Selling your equity (also called "quotas" in limited liability companies) might seem like a straightforward business decision. But a real case judged by Brazil’s Administrative Council of Tax Appeals (CARF) shows that skipping proper legal and tax advice can lead to multi-million-dollar tax bills — even after the sale is done.

In case No. 13971.723772/2015-72, the Brazilian Federal Revenue Service tried to charge a former partner R$ 6,960,297.41 in taxes, alleging that he miscalculated capital gains from the sale of his equity in a holding company. This included R$ 2,783,980.19 in penalties and R$ 464,343.64 in interest on arrears.

What was the case about?

The taxpayer sold his shares in a holding company (Ítala Participações Ltda.) for R$ 523 million, with R$ 375 million paid upfront and the rest in six annual installments.

To proceed with the deal, he hired a financial advisory firm (through the holding) to assess the company’s value and structure the sale. The advisory fee was R$ 3.55 million, and although paid via the holding, the service benefited the selling partner. This cost was not considered in the tax calculation of the capital gain.

In addition, R$ 449,109.77 was held in an escrow account due to unpaid obligations of the holding. These funds were later used to settle tax liabilities related to the Uniasselvi Group, which was controlled by the holding company.

The tax authorities argued that these amounts — used to settle tax debts — constituted "economic or legal availability" to the seller and therefore should be taxed as part of his capital gains.

How did the taxpayer avoid paying R$ 7 million?

Thanks to strong legal and tax advisory, the defense successfully argued that:
  • The seller never actually received those funds.
  • The escrowed amounts were used solely to pay off corporate debts, not personal liabilities.
  • The release of those funds was subject to a six-year condition — meaning the seller would only receive them if no contingencies arose during that period.
Since there was no immediate economic or legal access to the money, the CARF ruled that these amounts couldn’t be taxed as capital gains.
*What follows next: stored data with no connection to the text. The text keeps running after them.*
Relaxed crystal structures

CaPdSn (Pnma), relaxed in PBE:
{"group": "Pnma", "cell": {"a": 7.384, "b": 4.658, "c": 8.076}, "sites": [["Ca", "4c", 0.0194, 0.25, 0.6881], ["Pd", "4c", 0.2899, 0.25, 0.3941], ["Sn", "4c", 0.1686, 0.25, 0.0735]]}

Cs4PdSn4 (P42/nmc), relaxed in PBE:
{"group": "P4_2/nmc", "origin": 1, "cell": {"a": 10.883, "c": 6.882}, "sites": [["Pd", "2a", 0, 0, 0], ["Sn", "8g", 0, 0.1414, 0.6518], ["Cs", "8g", 0, 0.3016, 0.1524]]}

Cs4PdSn4 (P42/n), relaxed in PBE:
{"group": "P4_2/n", "origin": 1, "cell": {"a": 11.035, "c": 6.829}, "sites": [["Pd", "2a", 0, 0, 0], ["Sn", "8g", 0.0288, 0.1364, 0.6527], ["Cs", "8g", 0.0648, 0.2971, 0.1465]]}

Cs4PdSn4 (C2/c), relaxed in PBE:
{"group": "C2/c", "cell": {"a": 16.652, "b": 6.833, "c": 15.756, "beta": 118.11}, "sites": [["Pd", "4e", 0, 0.2339, 0.25], ["Sn", "8f", 0.0735, 0.8907, 0.2183], ["Sn", "8f", 0.0767, 0.5772, 0.3537], ["Cs", "8f", 0.1487, 0.4022, 0.1533], ["Cs", "8f", 0.148, 0.0669, 0.4932]]}

Zr3PdPt2Sn3 (Imm2), relaxed in PBE:
{"group": "Imm2", "cell": {"a": 4.529, "b": 13.586, "c": 6.405}, "sites": [["Pd", "2a", 0, 0, 0], ["Pt", "4d", 0, 0.3332, -0.0009], ["Zr", "2b", 0, 0.5, 0.7512], ["Zr", "4d", 0, 0.1669, 0.7486], ["Sn", "2b", 0, 0.5, 0.2531], ["Sn", "4d", 0, 0.1657, 0.2476]]}

Cs2Na2PdSn4 (C2/c), relaxed in PBE:
{"group": "C2/c", "cell": {"a": 14.606, "b": 6.615, "c": 15.817, "beta": 113.86}, "sites": [["Pd", "4e", 0, 0.2273, 0.25], ["Sn", "8f", 0.0953, 0.882, 0.2337], ["Sn", "8f", 0.0624, 0.5662, 0.3579], ["Na", "8f", 0.1663, 0.3974, 0.2119], ["Cs", "8f", 0.1421, 0.0509, 0.5001]]}

Zr3PdPt2Sn3 (P3m1), relaxed in PBE:
{"group": "P3m1", "cell": {"a": 4.529, "c": 11.092}, "sites": [["Zr", "1a", 0, 0, 0], ["Zr", "1c", "2/3", "1/3", 0.333], ["Zr", "1b", "1/3", "2/3", 0.6665], ["Pd", "1a", 0, 0, 0.2501], ["Pt", "1c", "2/3", "1/3", 0.5829], ["Pt", "1b", "1/3", "2/3", 0.9165], ["Sn", "1a", 0, 0, 0.4982], ["Sn", "1c", "2/3", "1/3", 0.8333], ["Sn", "1b", "1/3", "2/3", 0.1681]]}
Relaxed structures: Fm-3m SrF2(110) on Pnma Sb2Se3(100)

2 cells of SrF2(110) on 1 of Sb2Se3(100), with [1-10] along [010]; the film is strained by +0.8% and −2.2% in the plane and +0.8% along its normal. The learned potential PET-MAD placed the film on the substrate, for up to three pairs of terminations. DFT then relaxed up to 6 Å on each side of the interface, with the rest of the substrate held and the rest of the film rigid, and the same atoms of each slab alone.

The interface (36 F, 16 Sb, 24 Se and 18 Sr atoms), relaxed in r2SCAN+rVV10:
94
Lattice="3.9915 0 0 0 11.6356 0 0 0 56" pbc="T T F"
Se 0.994 2.22 7.159
Sb 2.986 0.526 8.031
Se 2.988 5.281 7.976
Sb 0.992 4.043 9.221
Se 0.998 10.084 9.155
Sb 2.988 7.879 10.138
Se 2.992 1.492 10.409
Se 0.994 6.416 11.241
Sb 0.993 11.212 11.484
Se 2.994 9.385 12.309
Se 0.998 3.567 13.263
Sb 2.994 5.378 14.043
Se 2.994 0.633 14.255
Se 0.998 7.304 15.144
Sb 0.998 1.996 15.425
Sb 2.994 9.64 16.144
Se 2.994 4.331 16.424
Se 0.998 11.002 17.314
Sb 0.998 6.258 17.526
Se 2.994 8.068 18.305
Se 0.998 2.251 19.26
Sb 2.994 0.44 20.039
Se 2.994 5.184 20.251
Se 0.998 10.149 21.141
Sb 0.998 3.822 21.421
Sb 2.994 7.814 22.14
Se 2.994 1.487 22.421
Se 0.998 6.451 23.31
Sb 0.998 11.196 23.523
Se 2.994 9.385 24.302
Se 1.013 3.546 25.212
Sb 3.012 5.389 26.049
Se 3.007 0.624 26.267
Se 1.012 7.305 27.068
Sb 1.012 2.112 27.411
Sb 3.006 9.89 28.038
Se 3.009 4.228 28.371
Se 1.01 11.06 29.373
Sb 1.014 6.457 29.52
Se 3.009 8.112 30.252
F 1.022 6.148 32.298
F 1.022 3.361 32.415
F 1.022 0.351 32.493
Sr 3.018 4.692 32.525
F 1.021 9.197 32.527
Sr 3.018 10.585 32.548
Sr 1.022 1.826 34.421
F 3.018 6.159 34.428
Sr 1.022 7.66 34.399
F 3.018 0.372 34.516
F 3.018 3.305 34.478
F 3.018 9.11 34.504
F 1.022 0.393 36.519
F 1.022 3.273 36.51
Sr 3.018 4.74 36.53
F 1.022 6.21 36.49
F 1.022 9.071 36.51
Sr 3.018 10.552 36.535
F 3.018 0.356 38.565
Sr 1.022 1.828 38.564
F 3.018 3.3 38.564
F 3.018 6.173 38.565
Sr 1.022 7.646 38.564
F 3.018 9.118 38.564
F 1.022 0.391 40.621
F 1.022 3.265 40.621
Sr 3.018 4.737 40.621
F 1.022 6.209 40.621
F 1.022 9.082 40.621
Sr 3.018 10.555 40.621
F 3.018 0.356 42.678
Sr 1.022 1.828 42.678
F 3.018 3.3 42.677
F 3.018 6.173 42.678
Sr 1.022 7.646 42.678
F 3.018 9.118 42.677
F 1.023 0.391 44.745
F 1.023 3.262 44.746
Sr 3.018 4.736 44.711
F 1.023 6.209 44.745
F 1.023 9.08 44.746
Sr 3.018 10.554 44.711
F 3.018 0.36 46.763
F 3.018 3.295 46.764
F 3.018 6.178 46.763
F 3.018 9.113 46.764
Sr 1.021 1.828 46.856
Sr 1.021 7.646 46.856
Sr 3.019 4.736 48.687
Sr 3.019 10.553 48.687
F 1.024 0.297 48.829
F 1.024 3.356 48.835
F 1.024 6.115 48.829
F 1.024 9.173 48.835

The strained slab of Fm-3m SrF2(110) alone (36 F and 18 Sr atoms), relaxed in r2SCAN+rVV10:
54
Lattice="3.9915 0 0 0 11.6356 0 0 0 30.24" pbc="T T F"
F 1.024 0.289 6.912
F 1.024 3.348 6.906
F 1.024 6.107 6.912
F 1.024 9.166 6.906
Sr 3.019 4.728 7.053
Sr 3.019 10.546 7.053
Sr 1.022 1.82 8.884
Sr 1.022 7.638 8.884
F 3.019 0.352 8.977
F 3.019 3.287 8.977
F 3.019 6.17 8.977
F 3.019 9.105 8.977
F 1.023 0.384 10.997
F 1.023 3.254 10.996
Sr 3.018 4.728 11.028
F 1.023 6.202 10.997
F 1.023 9.072 10.996
Sr 3.018 10.546 11.028
F 3.018 0.347 13.063
Sr 1.023 1.819 13.063
F 3.019 3.291 13.063
F 3.018 6.165 13.063
Sr 1.023 7.637 13.063
F 3.019 9.109 13.063
F 1.023 0.382 15.12
F 1.023 3.256 15.12
Sr 3.018 4.728 15.12
F 1.023 6.2 15.12
F 1.023 9.074 15.12
Sr 3.018 10.546 15.12
F 3.018 0.347 17.177
Sr 1.023 1.819 17.177
F 3.019 3.291 17.176
F 3.018 6.165 17.177
Sr 1.023 7.637 17.177
F 3.019 9.109 17.176
F 1.023 0.383 19.244
F 1.023 3.253 19.245
Sr 3.018 4.728 19.21
F 1.023 6.201 19.244
F 1.023 9.071 19.245
Sr 3.018 10.546 19.21
F 3.019 0.352 21.262
F 3.019 3.286 21.263
F 3.019 6.17 21.262
F 3.019 9.104 21.263
Sr 1.022 1.819 21.355
Sr 1.022 7.637 21.355
Sr 3.02 4.727 23.186
Sr 3.02 10.545 23.186
F 1.025 0.288 23.328
F 1.025 3.347 23.334
F 1.025 6.106 23.328
F 1.025 9.165 23.334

Key Lessons from This Case

  1. Selling equity is more than signing a contract.
    You need proper legal, tax, and financial planning.
  2. Escrowed or conditional amounts must be carefully analyzed.
    The tax authority might wrongly consider them taxable gains.
  3. A strong defense can make all the difference.
    Without proper representation, the seller could have lost nearly R$ 7 million.

Want to check the judgment?

The case is public and can be accessed through CARF’s official website.
Search for case No. 13971.723772/2015-72 here: https://acordaos.economia.gov.br/solr/acordaos2/browse/

Final Thoughts

This real-life case shows how critical it is to have legal and tax professionals involved in the sale of company equity. It’s not just about how much you sell for — but how the transaction is structured.
A properly planned and defended transaction can save you from major tax liabilities later.